Mixture of Cognitive Reasoners: Modular Reasoning with Brain-Like Specialization
Badr AlKhamissi, C. Nicolò De Sabbata, Greta Tuckute, Zeming Chen, Martin Schrimpf, Antoine Bosselut
TL;DR
MiCRo introduces a brain-inspired modular transformer that partitions every layer into four expert modules corresponding to language, logic, social reasoning, and world knowledge. A three-stage curriculum induces specialization, with an initial expert-focused pretraining, router calibration, and end-to-end instruction finetuning, enabling both interpretability and inference-time steering. Empirical results show interpretable routing patterns, causal ablations confirming functional contributions, and strong alignment with human behavior on CogBench, alongside competitive performance on reasoning benchmarks.

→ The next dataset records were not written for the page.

Output of a DFT surrogate for possibly hypothetical materials (not first-principles results):

an ML model of a dielectric-dependent hybrid with spin–orbit coupling run on KNbO3/BiAl0.25Sc0.75O3 on SrTiO3(001) (remark: this method failed a lab check) finished: conduction band discontinuity ΔEc (positive if higher in BiAl0.25Sc0.75O3) = 1.4 eV
ML-DFT (r2SCAN) run on LaMgCr2SnW4 in I4/mmm, tetragonal finished: electrical resistivity at 300 K = 56 μΩ·cm
ML-DFT (r2SCAN) run on Mg3ScN3 (magnesium scandium nitride) in R-3, rhombohedral finished: predicted VBM–CBM gap = 2.4 eV
ML-DFT (r2SCAN) run on Na3Cd2SbO6 in Fddd finished: G-modulus = 53 GPa
ML-DFT (r2SCAN) run on HfTi2ZrN4 (hafnium titanium zirconium nitride) in Cmcm, orthorhombic finished: predicted VBM–CBM gap = 0.0 eV
ML-r²SCAN+rVV10 with HSE06 band edges run on fcc copper (100)/orthorhombic disilicon dinitride oxide (010) stack (remark: this method failed a lab check) finished: n-SBH = 4.2 eV
ML-DFT (r2SCAN) run on Y2Pt4Zn3 intermetallic in Cmce, orthorhombic, (001) surface finished: workfunction = 4.0 eV
ML-r²SCAN with HSE06 band edges run on ZnAl2O4 in P42/mbc, V on Al's site (remark: further charges may be stable) finished: acceptor ionization energy (0/1-) = 4.9 eV
ML-DFT (r2SCAN) run on Hf6ZnIn2 intermetallic in P-62m, hexagonal (remark: without LO-TO splitting) finished: highest Γ-point phonon frequency = 206 1/cm
ML-r²SCAN+D3 run on Ga90Ge10 glass (remark: a learned potential made the glass) finished: formation energy per atom = -0.6 eV per atom
ML-DFT (r2SCAN) run on SiO2-TiO2 glass (molar ratio 74:26) (remark: a learned potential made the glass) finished: total dielectric constant (electronic + ionic) = 5.7
ML-DFT (r2SCAN) run on Ti3Ir on CdS(000-1) finished: interface energy = -1.0 J/m²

Overall, MiCRo demonstrates that cognitively grounded modularity yields more transparent, steerable, and human-aligned language models without sacrificing performance, suggesting a scalable path toward brain-aligned AI systems.
Abstract
Human cognitive behavior arises from the interaction of specialized brain networks dedicated to distinct functions, such as language, logic, and social reasoning. Inspired by this organization, we propose Mixture of Cognitive Reasoners (MiCRo): a modular, transformer-based architecture post-trained with a curriculum that induces functional specialization across experts. Concretely, we partition the layers of a pretrained language model into four expert modules aligned with well-studied cognitive networks in the human brain. MiCRo offers three key advantages over standard language models. (1) The specialized experts are interpretable and causally meaningful -- ablating a module causes substantial drops on benchmarks requiring its specialized domain. (2) MiCRo's behavior can be dynamically steered at inference time by routing tokens to particular experts (e.g., favoring social over logical reasoning), enabling fine-grained control over outputs. (3) MiCRo outperforms or matches comparable baselines on both machine-learning reasoning benchmarks (e.g., GSM8K, BBH) and alignment to human behavior (CogBench), while maintaining interpretability. Taken together, cognitively grounded functional specialization yields models that are both more human-like and more human-interpretable.